Currently, the supported coronagraphic capabilities of STIS include
a selection of positions within the 50CORON aperture along one of two
wedges, and a single position along a bar at the top of the detector.
The smallest of these supported positions is at WEDGEA0.6,
corresponding to an inner working angle of ~0.3". An outsourced Cycle
20 STIS calibration program, 12923 (PI: Gaspar), recently investigated
new aperture locations located near the corners of the coronagraphic
bar (BAR10) as well as at the "bent finger" wedge (BAR5) located on the edge of
the aperture. These new positions allow high contrast imaging at a
minimum inner working angle of 0.15", with demonstrated performance
to ~0.2"--roughly 3 lambda/D, and close to a factor of two better than WEDGEA0.6.
A summary of the initial results of this program as well as detailed suggestions
on how to implement observations using these new aperture positions are
available at:
http://www.stsci.edu/hst/stis/strategies/pushing/coronagraphic_bars.

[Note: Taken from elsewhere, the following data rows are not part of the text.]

Calculated results with some random noise added

Al2O3 in R-3c, As migration by the interstitial mechanism, corundum, charge +5 by approximate HSE06 (remark: r2SCAN's barrier changed by +0.56 eV from the smaller supercell to the larger, so it may not be converged in the cell's size) => migration energy (in all three dimensions) 3.75 eV
CdTe in F-43m, Ag on interstitial sites in the +1 charge state, zinc-blende by approximate HSE06 => migration energy (in all three dimensions) 0.07 eV
BAs, -2 state of substitutional Sn on the B sublattice diffusing with a B vacancy, zinc-blende by approximate r2SCAN (remark: The r2SCAN search in 216 sites also met a path whose top is at only about 3.6 eV) => hopping barrier for long-range diffusion (in all three dimensions) 4.07 eV
tetragonal SnO, vanadium interstitial migration, 3+ charge state by approximate r²SCAN (remark: The search reached its limit of time before it had tried every likely hop, so a lower path is likelier than usual; r2SCAN's barrier changed by +0.93 eV from the smaller supercell to the larger, so it may not be converged in the cell's size; The lowest form's or the saddle's largest moves, in the smaller cell and then in HSE06, add up to over 0.8 Å, so HSE06's value is less sure) => energy barrier for migration within the (0 0 1) plane 1.77 eV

Machine-learning estimates, not calculations

Crystal & Space group & System & Functional & Migration barrier [eV] \\
\hline
SiC & F4̄3m, #216 & interstitial P (Pᵢ) diffusion, 3C, q = +2 & ML-r²SCAN & 2.15 \\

These new aperture positions are
currently unsupported in APT. While the use of these new coronagraphic
positions may become fully supported in a future cycle, for Cycle 22 they
will remain "available-but-unsupported", and users must accept some
additional risk for observations using them. See
section 2.3 of the STIS Instrument
Handbook, for a full discussion of these policies.